### Your instructions
Using the hiking post, mark each statement yes or no and quote the words that decide it: (a) Mt. Ruapehu's last large eruption occurred in 1996; (b) the Round the Mountain track begins in the village of Whakapapa; (c) the official trail spends three days in Tongariro National Park.

Mt. Ngauruhoe may be New Zealand's most famous mountain (explanation here, in case you missed our last post), but it is not the largest or most impressive. In fact, its closest neighbor, Mt. Ruapehu, is over 1000 feet higher and far more massive. Ruapehu's highest peak, Tahurangi, stands at 2797 meters high (around 8400 feet) and boasts the North Island's only glaciers (so it is snow-capped year round). It is also still a highly active volcano; the last large eruption occured in 1996, but several smaller eruptions and lahars (large volcanic mudslides) have happened since.
Though we're here in New Zealand to hike Te Araroa, we've also flown halfway around the world to get here -- we're not about to miss out on amazing sights just because they're off of the defined route. Case in point: the official trail spends only one day (30km or so) in Tongariro National Park. How could we not want to explore more of this amazing place?!
The Round the Mountain track begins where the Tongariro Crossing ends, in the village of Whakapapa. It traverses between Ngauruhoe and Ruapehu, bends south to cross the Rangipo desert, then passes through deep beech forests high on the southern slopes of Ruapehu and crosses the epic Waihianoa Gorge. In total, it is just under 70km (~44 miles) of tough, remote terrain.
The suggested time frame for the hike is 4-6 days, so naturally, we decided to do it in 2...
NOTE: If you happen to be another hiker or traveler who's interested in adding this loop to your trip, I've added a bunch of extra info to the end of this post, including some links and resources that we found helpful, as well as some tips for TA hikers, specifically. Scroll down to check that out or read on to hear about our adventure!
The forecast for our side trip was mixed, but it looked like with a little luck, we might finally get a good look at Ruapehu, which had been hidden in the clouds since we arrived. We set out early from Whakapapa and the trail up to Waihohonu Hut was glorious. Though Ruapehu remained cloaked, we did get a couple more good looks at Ngauruhoe from the south.

### Information provided
0.668], ["O", 0.3439, 0.9857, 0.6438], ["O", 0.8761, 0.3084, 0.9168], ["N", 0.3252, 0.6708, 0.9603], ["N", 0.4824, 0.7858, 0.9083], ["Sr", 0.1737, 0.2671, 0.6804], ["O", 0.1259, 0.6247, 0.7028], ["N", 0.0331, 0.3993, 0.6511], ["Ti", 0.263, 0.5769, 0.789], ["O", 0.6471, 0.8414, 0.9619], ["Ti", 0.8376, 0.3382, 0.9496], ["Ti", 0.401, 0.3822, 0.6227], ["Ti", 0.0132, 0.6468, 0.6165], ["O", 0.8607, 0.6264, 0.599], ["O", 0.3341, 0.2013, 0.6016], ["O", 0.03, 0.7589, 0.8347], ["O", 0.3502, 0.3597, 0.8371]]}, "definitions": "The barrier for holes is the channel's valence edge less the insulator's, and that for electrons is the insulator's conduction edge less the channel's. By our own rule, the glass's valence edge passes over one filled level for every 20 anions, which in oxides usually puts it 0.2 to 0.7 eV under the highest, and with nitrogen can put it further. Its conduction edge passes over up to as many empty levels that are spread over fewer than ten atoms.", "run_times": ["r²SCAN and HSE06 on the channel's crystal (4 atoms): 11 s on 16 vCPUs (Intel Xeon).", "melt, quench and vibrations of the glass with PET-MAD, 6 runs (106 atoms): 2,241 to 2,331 s each on 4 vCPUs (AMD EPYC).", "r²SCAN relaxation of the glass in the DFT code, 6 runs (106 atoms): 180 to 660 s each on 16 vCPUs (AMD EPYC, Intel Xeon).", "levels of the glass in the DFT code, once with HSE06 and twice with dielectric-dependent PBE0, 6 runs (106 atoms): 313 to 678 s each on 16 vCPUs (AMD EPYC, Intel Xeon).", "melt and quench of the insulator on the channel with PET-MAD, 10 runs (291 atoms): 719 to 1,641 s each on 16 vCPUs (AMD EPYC, Intel Xeon).", "r²SCAN relaxation of the stack in the DFT code, 10 runs (381 atoms): 580 to 1,296 s each on 16 vCPUs (AMD EPYC, Intel Xeon)."]}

### Solution to this exercise
(a) Yes: "the last large eruption occured in 1996"
(b) Yes: "The Round the Mountain track begins where the Tongariro Crossing ends, in the village of Whakapapa."
(c) No: "the official trail spends only one day (30km or so) in Tongariro National Park"